All benchmarking leverage PCAP files represent actual production market data sourced from CME Group Datamine for CBOT Globex Equity Futures for the 08/28/2024 trading date. These files had 6,840,868 packets used in our analysis.
Test Runs
For our tick-to-trade benchmarking, we conducted a series of tests across different dimensions to evaluate performance on Google Cloud Platform's (GCP) C3 machine series. Our test matrix focused on several key factors: the GCP instance type, the packet ingress mechanism (kernel bypass vs. kernel space), the level of parallelism, and the replay speed of the market data. We also distinguished between in-process packet processing time and the total round-trip duration from the network interface (NIC) on one instance to the NIC on another.
We sourced our data from actual CME Group Datamine PCAP files, specifically for CBOT Globex Equity Futures on August 28, 2024, using a total of 6,840,868 packets for analysis. The benchmarking architecture was straightforward, consisting of two instances: a packet replay instance and a test instance. We ran two distinct modes of operation: kernel space packet processing, which uses standard POSIX socket interfaces, and kernel bypass packet processing. For the kernel bypass tests, we used ring buffers and CPU-pinning to enable parallel processing and better understand performance gains with an increasing number of processor cores.

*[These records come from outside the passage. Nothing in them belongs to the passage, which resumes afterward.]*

Relaxed point defects in BaSrTi2O6 (I4mm)

Each is one defect in a periodic cell, named by the atoms that it adds and removes. Nearby atoms may have rearranged, and its site needn't be the most stable one. Unless it was free, the lattice is the bulk crystal's, which may come from another functional.

One O vacancy (Ba8O47Sr8Ti16), relaxed in r2SCAN:
79
Lattice="-11.1484 0 0 0 -11.1484 0 5.5742 5.5742 8.0206" pbc="T T T"
Sr -8.244 -8.361 0.037
Sr -2.905 -8.361 0.037
Ba -5.574 -5.591 0.043
Ba 0 -5.53 0.045
Sr -8.398 -2.787 0.036
Sr -2.75 -2.787 0.036
Ba -5.574 0.017 0.043
Ba 0 -0.044 0.045
O -5.574 -8.361 0.051
O -8.35 -5.548 0.073
O -2.799 -5.548 0.073
O -5.574 -2.787 0.055
O 0 -2.787 0.054
O -8.35 -0.026 0.073
O -2.799 -0.026 0.073
O -1.363 -9.708 1.962
O 1.363 -9.708 1.962
O -1.363 -7.015 1.962
O 1.363 -7.015 1.962
Ti -8.357 -5.565 1.999
Ti -2.791 -5.565 1.999
Ti -5.574 -2.787 1.979
Ti -8.357 -0.009 1.999
Ti -2.791 -0.009 1.999
Ti -5.574 -8.361 2.066
O -6.969 -6.966 2.06
O -4.179 -6.966 2.06
O -6.963 -4.179 2.062
O -4.185 -4.179 2.062
O -1.391 -4.188 2.07
O 1.391 -4.188 2.07
Ti 0 -2.787 2.065
O -6.963 -1.395 2.062
O -4.185 -1.395 2.062
O -1.391 -1.387 2.07
O 1.391 -1.387 2.07
O -6.969 1.392 2.06
O -4.179 1.392 2.06
Ti 0 -8.361 2.3
Sr -5.574 -5.646 4.003
O -5.574 -2.787 4.047
Ba -2.761 -2.787 4.044
Ba 2.761 -2.787 4.044
Sr -5.574 0.072 4.003
O -2.792 -5.572 4.089
O 2.792 -5.572 4.089
Sr 0 -5.5 4.091
O 0 -2.787 4.066
Sr 0 -0.075 4.091
O -2.792 -0.002 4.089
O 2.792 -0.002 4.089
O -5.574 2.787 4.057
Ba -2.816 2.787 4.065
O 0 2.787 4.088
Ba 2.816 2.787 4.065
Ti -5.574 -2.787 5.833
Ti -2.784 -5.583 6.036
Ti 2.784 -5.583 6.036
Ti -2.784 0.009 6.036
Ti 2.784 0.009 6.036
O -1.396 -4.18 6.07
O 1.396 -4.18 6.07
Ti 0 -2.787 6.068
O -1.396 -1.394 6.07
O 1.396 -1.394 6.07
O -4.182 1.39 6.065
O -1.393 1.397 6.074
O 1.393 1.397 6.074
O 4.182 1.39 6.065
Ti -5.574 2.787 6.071
Ti 0 2.787 6.146
O -4.182 4.184 6.065
O -1.393 4.178 6.074
O 1.393 4.178 6.074
O 4.182 4.184 6.065
O -4.209 -4.131 6.18
O 4.209 -4.131 6.18
O -4.209 -1.443 6.18
O 4.209 -1.443 6.18

Relaxed structures: LiFeP

One point defect at a time was put into LiFeP: Li vacancy; Fe-on-Li antisite; P vacancy. The perfect cell has 24 atoms. Its lattice was held, and the atoms relaxed.

A neutral Li vacancy in LiFeP (P4/nmm), 24-atom cell, relaxed in PBEsol (VASP):
{"group": "I4mm", "cell": {"a": 7.297, "c": 11.654}, "sites": [["Fe", "8d", 0, 0.249, 0.0003], ["Fe", "8d", 0, 0.2492, 0.5003], ["Li", "2a", 0, 0, 0.1737], ["Li", "4b", 0, 0.5, 0.1726], ["Li", "8c", 0.2456, 0.2456, 0.8255], ["P", "2a", 0, 0, 0.3963], ["P", "2a", 0, 0, 0.8967], ["P", "4b", 0, 0.5, 0.397], ["P", "8c", 0.2492, 0.2492, 0.6041]]}

A neutral Fe-on-Li antisite in LiFeP (P4/nmm), 24-atom cell, spin-polarized, relaxed in PBEsol (VASP):
{"group": "I4mm", "cell": {"a": 7.297, "c": 11.654}, "sites": [["Fe", "2a", 0, 0, 0.6591], ["Fe", "8d", 0, 0.2491, 0.5019], ["Fe", "8d", 0, 0.2491, 0.0003], ["Li", "2a", 0, 0, 0.174], ["Li", "4b", 0, 0.5, 0.174], ["Li", "8c", 0.2478, 0.2478, 0.8275], ["P", "2a", 0, 0, 0.3958], ["P", "2a", 0, 0, 0.8894], ["P", "4b", 0, 0.5, 0.3965], ["P", "8c", 0.2489, 0.2489, 0.6055]]}

A neutral P vacancy in LiFeP (P4/nmm), 24-atom cell, spin-polarized, relaxed in PBEsol (VASP):
{"group": "I4mm", "cell": {"a": 7.297, "c": 11.654}, "sites": [["Fe", "8d", 0, 0.2353, 0.7557], ["Fe", "8d", 0, 0.2522, 0.2478], ["Li", "2a", 0, 0, 0.067], ["Li", "2a", 0, 0, 0.5771], ["Li", "4b", 0, 0.5, 0.0774], ["Li", "8c", 0.2392, 0.2392, 0.4244], ["P", "2a", 0, 0, 0.3505], ["P", "4b", 0, 0.5, 0.3547], ["P", "8c", 0.25, 0.25, 0.6439]]}

Relaxed structures: LiHg3

In strained LiHg3, one Li atom in 6 was replaced by Mg, Cu or In. All runs used one cell of 24 atoms, in which the atoms and the lattice normal to the strained plane relaxed.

Each test run was repeated three times, with outliers removed, and the results presented as an average of the remaining data. The in-process measurements recorded the time from when a packet was read into user space for decoding until the FIX order message was placed on the transmit queue. The round-trip duration was measured from the moment the market data packet left the replay instance’s NIC until the order message packet completed its round trip back to the same NIC. This dual approach allowed us to separate the fixed cost of packet transmission from the in-process software optimizations.
The Results
We had set out to determine whether standard cloud compute instances could support demanding financial services data workflows with an acceptable performance profile and no specialized compute infrastructure other than what’s provided with the stock instance type. We note and confirm the ability of a GCP-hosted market data processing infrastructure with baseline low latency in the range of 0.3 to 2.5µs in-process baselines with roundtrip latency of 24-26 µs.
These results prove that high performance, low latency data processing is feasible on stock cloud compute instances, lowering the barrier of entry and leveling the playing field for a wide variety of firms and eliminating the need for specialized hardware and proprietary processing toolkits.